Saturday 31 May 2014

Drives getting filled up soon because of the Usage Data–THE TIMER

I recently faced this problem in my production farm where the D: drive which we usually store log files from various technologies running on SharePoint server, gets filled up too soon. We have a directory called D:\LogFiles which has various subfolders for storing log files that get created from SharePoint, IIS, log4net (custom logs) and also the Usage data generated by health and usage feature of SharePoint. The drive was almost 50GB in size and at any point of time the complete LogFiles folder generally will be of size 20 GB in total. The majority of those logs will be ULS because we have enabled verbose logging.

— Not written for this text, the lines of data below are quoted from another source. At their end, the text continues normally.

{"compound": "Co2Ni2ZnSi5", "space_group": "P-3m1", "method": "GGA-PBEsol", "magnetization M [Bohr magnetons per atom]": 0.0}
{"compound": "Sm2IrO6", "space_group": "I41/a", "method": "r²SCAN", "remark": "4f moments left out", "magnetization M [Bohr magnetons per atom]": 0.0}
{"compound": "BiRh2AsTe2", "space_group": "P21", "method": "r2SCAN+rVV10", "magnetization M [Bohr magnetons per atom]": 0.0}
{"compound": "RbScO2", "space_group": "P63/mmc", "method": "r2SCAN+rVV10", "magnetization M [Bohr magnetons per atom]": 0.0}
{"compound": "Cd4SnGe2SiAs8", "space_group": "P1", "method": "r2SCAN+rVV10", "magnetization M [Bohr magnetons per atom]": 0.0}
{"compound": "Ti5HgB8", "space_group": "Pmmm", "method": "r²SCAN", "magnetization M [Bohr magnetons per atom]": 0.0}
{"compound": "Fe9Ga2Ge3Te8", "space_group": "P3m1", "method": "r²SCAN", "remark": "the magnetic order is undecided", "magnetization M [Bohr magnetons per atom]": 0.7}
{"compound": "Cs2NpO4", "space_group": "I4/mmm", "method": "r2SCAN+U", "magnetization M [Bohr magnetons per atom]": 0.0}
{"compound": "MgHfPt2Sb2", "space_group": "I-42d", "method": "r²SCAN", "magnetization M [Bohr magnetons per atom]": 0.0}
{"compound": "Li6Cu2ZnGe3", "space_group": "Imm2", "method": "r2SCAN+rVV10", "magnetization M [Bohr magnetons per atom]": 0.0}
{"compound": "InGa2N3", "space_group": "Cmc21", "method": "r²SCAN", "magnetization M [Bohr magnetons per atom]": 0.0}
{"compound": "MgAl4Ti5N10", "space_group": "P3m1", "method": "r²SCAN", "magnetization M [Bohr magnetons per atom]": 0.0}
{"compound": "trimanganese silicide", "space_group": "Pm-3m", "method": "r²SCAN", "magnetization M [Bohr magnetons per atom]": 0.4}
{"compound": "LiThSb2", "space_group": "I4/mmm", "method": "optB86b-vdW", "magnetization M [Bohr magnetons per atom]": 0.0}
{"compound": "CsRbInSb2", "space_group": "Pnma", "method": "r2SCAN+rVV10", "magnetization M [Bohr magnetons per atom]": 0.0}
{"compound": "Rb2ZrTe3", "space_group": "P21/c", "method": "r²SCAN", "magnetization M [Bohr magnetons per atom]": 0.0}
{"compound": "ZnIn4Bi2", "space_group": "I4/mmm", "method": "r²SCAN", "magnetization M [Bohr magnetons per atom]": 0.0}
{"compound": "PdPtBe4", "space_group": "P4/mmm", "method": "r²SCAN", "magnetization M [Bohr magnetons per atom]": 0.0}
{"compound": "YCoN", "space_group": "P42/mmc", "method": "r²SCAN", "magnetization M [Bohr magnetons per atom]": 0.4}
{"compound": "NaAgCu2O4", "space_group": "C2/m", "method": "HSE", "magnetization M [Bohr magnetons per atom]": 0.0}
{"compound": "Zn2Mo3O8", "space_group": "P63mc", "method": "r²SCAN", "magnetization M [Bohr magnetons per atom]": 0.0}
{"compound": "InSb3S6", "space_group": "Cmc21", "method": "HSE06+D3", "magnetization M [Bohr magnetons per atom]": 0.0}
{"compound": "BaSr3In5Ga3Ge15", "space_group": "R3", "method": "r2SCAN+rVV10", "magnetization M [Bohr magnetons per atom]": 0.0}
{"compound": "HfZrBe4", "space_group": "P6/mmm", "method": "GGA-PBEsol", "magnetization M [Bohr magnetons per atom]": 0.0}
{"formula": "orthorhombic BMgO4Y", "sg": "Pnma", "xc": "DFT (r2SCAN)", "hole effective mass along the c axis [mₑ]": 2.0, "hole effective mass along a [mₑ]": 2.2, "hole effective mass along b [mₑ]": 8.0}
Ni3GeSi2(001) surface (Pmmn, no. 59), 14.3 Å film
functional: DFT (PBE)
WF: 4.1 eV

WMoTe4, tantalum atom occupying a molybdenum lattice site (Ta_Mo) in a sheet, 25% Ta
functional: DFT (PBE)
WF: 4.6 eV

Ti4AgCu(110) surface (P4/mmm, no. 123), 4.1 Å film
functional: DFT (PBEsol)
WF: 3.9 eV

tetragonal WSi2 (I4/mmm), (001) surface, 11.7 Å film
functional: rev-vdW-DF2
WF: 4.7 eV
lab value: WSi2 (I4/mmm): work function = 4.7 eV (approximate mid-value of reported values)

BaMn2P2, (101)-oriented slab, about 7 Å thick
functional: DFT (PBEsol)
WF: 4.0 eV

hcp copper(0001) surface (P63/mmc, no. 194), 10.3 Å film
functional: r2SCAN meta-GGA
WF: 4.8 eV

When we got a disk space low alert from our monitoring solution for D: drive, we initially thought that the culprit was IIS logs since the SharePoint logs and the log4net logs are configured for rotation. We cleaned up majority of those logs and even cleaned up old, unused setup files etc from D: drive. However, the problem started to repeat again and there is nothing else to delete from that drive.

We did a deep dive to find out that D:\LogFiles\UsageData contains large number of files and they were never getting rotated. We know we have enabled health and usage data collection and it should collect the data but it should not store the data on the drives. Also other servers in the farm (total of 7 servers in the farm) were not affected. That had given us a clue that there was something wrong with THE TIMER service.

We know the timer is the most important service of the SharePoint architecture. It makes sure all tasks with in SharePoint farm are carried out at the designated times. I really think of it as the heart of the SharePoint body since it mobilizes the rest of the SharePoint tasks and activities in the farm of timer jobs. If the timer is not working, multiple things start happening on the server and the farm like the problem described above. There is a timer job called Microsoft SharePoint Foundation Usage Data Import which will actually import all the usage data into the database and deletes those temporary files from the server. I checked the timer services from the Services console but it was running. However its not doing its job properly. So we restarted the timer service, which cleaned up the usage logs like eating up a piece of cake. Once again, the importance of timer service is understood.

Hope this helps in your troubleshooting and thanks for reading!!